# Integration by parts

1. May 10, 2007

### Rasine

intergrate (ln(x))^2

so i set u=(lnx)^2...which makes du=2lnx(1/x)

then i set dv=dx...which makes v=x

according to the formula for integration by parts i have

x(lnx)^2- integral x(2lnx)(1/x)
simplifying it i get x(ln)^2-2intergral lnx

and here is where i am stuck....what i the integral of lnx?

2. May 10, 2007

### cristo

Staff Emeritus
The derivative of (lnx)^2=(2lnx)/x.

[edit: of course that's you've written... i glanced and say ln(1/x)... sorry ]

A hint for integrating lnx; use parts, taking dv=dx and u=lnx

Last edited: May 10, 2007
3. May 10, 2007

### neutrino

How about integration-by-parts once again? :)

4. May 10, 2007

### quasar987

xln(x) - x looks good from where I'm standing.

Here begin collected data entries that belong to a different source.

# Simulated properties of Be3V3Cu2IO12, polymorph S1 (part 1 of 2)

The nominal charges in Be3V3Cu2IO12 are Be +2, V +5, Cu +2, I -1 and O -2. A structure search gave the polymorphs and their orderings their names. “The learned potential” is the interatomic potential of that search. PET-MAD and PET-OMat are open learned potentials, and are named wherever they're used. Our DFT code, like VASP, is a plane-wave DFT code. These logs supplement a report on the compound, whose other calculations supply the inputs that aren't derived here.

S1, an ordered state, as relaxed in r²SCAN+rVV10 with no U, in fractional coordinates:
P42; a 7.835, b 7.835, c 9.222, α 90.0, β 90.0, γ 90.0
Be 4d 0.772 0.095 0.492
Be 2b 0.500 0.500 0.747
V 4d 0.275 0.601 0.996
V 2a 0.000 0.000 0.242
Cu 4d 0.379 0.213 0.837
I 2c 0.500 0.000 0.018
O 4d 0.355 0.415 0.352
O 4d 0.127 0.118 0.137
O 4d 0.280 0.101 0.488
O 4d 0.608 0.226 0.486
O 4d 0.147 0.123 0.845
O 4d 0.368 0.375 0.664
Be has 4 O at 1.59–1.64 Å; V has 4 O at 1.66–1.78 Å; Cu has 4 I/O at 1.95–2.55 Å (uncounted ones from 2.30).
By those neighbours, no two Be share an anion; no two V share an anion; the Cu polyhedra share corners with one another and form isolated groups. All the bonds between cations and anions together form a three-dimensional network.

A calculation below may use another cell or other axes, or relax the structure again.

## Magnetism of Be3V3Cu2IO12, polymorph S1

The report has this polymorph's magnetic study, which fixed its Hubbard U as follows.

Our DFT code, linear response in r²SCAN+U, polymorph S1, in a first state, with U in = Cu 4.0 eV, cell repeated 1×1×1
Crystal: 42 atoms, lattice volume = 566.107 Å³
Cu (atom 36 and its equivalents): n₀ = 9.3531, χ₀ = -0.1255 eV⁻¹, χ = -0.0869 eV⁻¹, U = 3.540 eV

Our DFT code, linear response in r²SCAN+U, polymorph S1, in the lowest state of that study, with U in = Cu 3.54 eV, cell repeated 1×1×1
Crystal: 42 atoms, lattice volume = 566.107 Å³
Cu (atom 36 and its equivalents): n₀ = 9.3564, χ₀ = -0.1285 eV⁻¹, χ = -0.0877 eV⁻¹, U = 3.617 eV
Cu (atom 38 and its equivalents): n₀ = 9.3564, χ₀ = -0.1285 eV⁻¹, χ = -0.0877 eV⁻¹, U = 3.617 eV

U by element, polymorph S1. The U used comes from the state before the last search, as the mean over that element's sites, and the last column is how far it moves when recalculated in that search's lowest state
element  U used (eV)  from             change (eV)
Cu       3.54         linear response  0.08

## The Hubbard U of Be3V3Cu2IO12, polymorph S1

Semilocal functionals spread the electrons of a partly filled d or f shell too far, because each electron partly repels itself. DFT+U adds a penalty on fractional occupations of that shell, and its strength U has to come from somewhere. Here it is calculated in two ways, in VASP 6.6.1 with r²SCAN.

The structure is polymorph S1. These are its lattice vectors in Å, and its atoms with their fractional coordinates:

```
   7.8349    0.0000    0.0000
   0.0000    7.8349    0.0000
   0.0000    0.0000    9.2222
1 Be 0.7718 0.0954 0.4925
2 Be 0.2282 0.9046 0.4925
3 Be 0.5000 0.5000 0.7467
4 Be 0.0954 0.2282 0.9925
5 Be 0.9046 0.7718 0.9925
6 Be 0.5000 0.5000 0.2467
7 O 0.3548 0.4150 0.3523
8 O 0.6452 0.5850 0.3523
9 O 0.1267 0.1179 0.1375
10 O 0.8733 0.8821 0.1375
11 O 0.2803 0.1012 0.4876
12 O 0.7197 0.8988 0.4876
13 O 0.6083 0.2261 0.4862
14 O 0.3917 0.7739 0.4862
15 O 0.1471 0.1232 0.8447
16 O 0.8529 0.8768 0.8447
17 O 0.3675 0.3749 0.6639
18 O 0.6325 0.6251 0.6639
19 O 0.5850 0.3548 0.8523
20 O 0.4150 0.6452 0.8523
21 O 0.1179 0.8733 0.6375
22 O 0.8821 0.1267 0.6375
23 O 0.8988 0.2803 0.9876
24 O 0.1012 0.7197 0.9876
25 O 0.2261 0.3917 0.9862
26 O 0.7739 0.6083 0.9862
27 O 0.8768 0.1471 0.3447
28 O 0.1232 0.8529 0.3447
29 O 0.3749 0.6325 0.1639
30 O 0.6251 0.3675 0.1639
31 V 0.2755 0.6005 0.9962
32 V 0.7245 0.3995 0.9962
33 V 0.0000 0.0000 0.2423
34 V 0.6005 0.7245 0.4962
35 V 0.3995 0.2755 0.4962
36 V 0.0000 0.0000 0.7423
37 Cu 0.3787 0.2133 0.8366
38 Cu 0.6213 0.7867 0.8366
39 Cu 0.7867 0.3787 0.3366
40 Cu 0.2133 0.6213 0.3366
41 I 0.5000 0.0000 0.0175
42 I 0.0000 0.5000 0.5175
```

### The U that matches a hybrid functional

A hybrid functional removes part of the same self-interaction error as a U does, with no parameter for each element. So one way to fix U is to ask at which value r²SCAN+U leaves the same moment on the open shell as HSE06 does. That moment measures how far the shell's electrons are shared with its neighbours. All these runs have the cell of 42 atoms, a 2×2×2 k-mesh and a cutoff of 500 eV, so that they can be compared directly. The U has Dudarev's form, in which it stands for U − J. Every run starts from the orbitals at U = 4 eV, directly or through its neighbours in U, and is restarted if it doesn't settle, sometimes from free atoms. The inputs shown are excerpts, and the cycles shown are the last start's last. HSE06 has PRECFOCK = Fast. In the tables of moments, ion 37 is Cu, ion 38 is Cu, ion 39 is Cu, ion 40 is Cu.

#### r²SCAN+U at U = 0 eV

```
DAV:  10    -0.450996072408E+03   -0.94819E-04   -0.30332E-04  5856   0.200E-01    0.400E-02
DAV:  11    -0.450996070067E+03    0.23412E-05   -0.28049E-05  2912   0.100E-01
   1 F= -.45099607E+03 E0= -.45099607E+03  d E =-.510910E-15  mag=     4.0000

 magnetization (x)
# of ion       s       p       d       f       tot
   37       -0.006  -0.005   0.598  -0.000   0.587
   38       -0.006  -0.005   0.598  -0.000   0.587
   39       -0.006  -0.005   0.598  -0.000   0.587
   40       -0.006  -0.005   0.598  -0.000   0.587
```

| Spin | Highest filled level (eV) | Lowest empty level (eV) |
| --- | --- | --- |
| 1 | 2.1595 | 4.6371 |
| 2 | 2.1260 | 2.9823 |

The gap is 2.9823 − (2.1595) = 0.8228 eV.

#### r²SCAN+U at U = 2 eV

```
DAV:  10    -0.448238312201E+03   -0.80364E-04   -0.75095E-04  7008   0.337E-01    0.512E-02
DAV:  11    -0.448238342751E+03   -0.30551E-04   -0.60409E-05  3056   0.162E-01
   1 F= -.44823834E+03 E0= -.44823834E+03  d E =-.125463E-17  mag=     4.0000

 magnetization (x)
# of ion       s       p       d       f       tot
   37       -0.005  -0.005   0.652  -0.000   0.643
   38       -0.005  -0.005   0.652  -0.000   0.643
   39       -0.005  -0.005   0.652  -0.000   0.643
   40       -0.005  -0.005   0.652  -0.000   0.643
```

| Spin | Highest filled level (eV) | Lowest empty level (eV) |
| --- | --- | --- |
| 1 | 2.1062 | 4.6152 |
| 2 | 2.1498 | 3.2442 |

The gap is 3.2442 − (2.1498) = 1.0944 eV.

#### r²SCAN+U at U = 4 eV

```
ENCUT = 500
LASPH = True
LMAXMIX = 6
EDIFF = 4.2e-05
ISMEAR = 0
SIGMA = 0.03
ISPIN = 2
LDAU = True
LDAUTYPE = 2
LDAUL = -1 -1 -1 2 -1
LDAUU = 0 0 0 4 0
LDAUJ = 0 0 0 0 0
METAGGA = R2SCAN
ISTART = 0
ICHARG = 2
```

```
DAV:  43    -0.445741995791E+03    0.12431E-03   -0.40390E-04  6392   0.252E-01    0.508E-02
DAV:  44    -0.445742008175E+03   -0.12384E-04   -0.34557E-04  4864   0.120E-01
   1 F= -.44574201E+03 E0= -.44574201E+03  d E =-.419574E-33  mag=     4.0000

 magnetization (x)
# of ion       s       p       d       f       tot
   37       -0.003  -0.004   0.714  -0.000   0.706
   38       -0.003  -0.004   0.714  -0.000   0.706
   39       -0.003  -0.004   0.714  -0.000   0.706
   40       -0.003  -0.004   0.714  -0.000   0.706
```

| Spin | Highest filled level (eV) | Lowest empty level (eV) |
| --- | --- | --- |
| 1 | 2.1323 | 4.5981 |
| 2 | 2.1874 | 3.5973 |

The gap is 3.5973 − (2.1874) = 1.4099 eV.

#### r²SCAN+U at U = 6 eV

```
DAV:  16    -0.443523652278E+03   -0.78611E-04   -0.26528E-04  4656   0.302E-01    0.268E-02
DAV:  17    -0.443523654921E+03   -0.26432E-05   -0.29426E-05  2704   0.134E-01
   1 F= -.44352365E+03 E0= -.44352365E+03  d E =-.281735E-20  mag=     4.0000

 magnetization (x)
# of ion       s       p       d       f       tot
   37       -0.002  -0.002   0.777  -0.000   0.773
   38       -0.002  -0.002   0.777  -0.000   0.773
   39       -0.002  -0.002   0.777  -0.000   0.773
   40       -0.002  -0.002   0.777  -0.000   0.773
```

| Spin | Highest filled level (eV) | Lowest empty level (eV) |
| --- | --- | --- |
| 1 | 2.1802 | 4.5867 |
| 2 | 2.2276 | 4.0228 |

The gap is 4.0228 − (2.2276) = 1.7952 eV.

#### r²SCAN+U at U = 8 eV

```
DAV:  18    -0.441584344869E+03   -0.16109E-03   -0.35724E-04  4832   0.292E-01    0.400E-02
DAV:  19    -0.441584344004E+03    0.86507E-06   -0.29327E-04  3944   0.110E-01
   1 F= -.44158434E+03 E0= -.44158434E+03  d E =-.106662E-11  mag=     4.0000

 magnetization (x)
# of ion       s       p       d       f       tot
   37       -0.000  -0.001   0.833   0.000   0.832
   38       -0.000  -0.001   0.833   0.000   0.832
   39       -0.000  -0.001   0.833   0.000   0.832
   40       -0.000  -0.001   0.833   0.000   0.832
```

| Spin | Highest filled level (eV) | Lowest empty level (eV) |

I just wondered "what function gives ln(x) when differentiated? Well ln(x)' = 1/x. So what if I try xln(x)? Now I get ln(x) + 1. So I need to add something to the mix that gives -1 when differentiated." Hence xln(x) - x.

5. May 10, 2007

### Rasine

ohhh yes......do integration by part again........

thank you!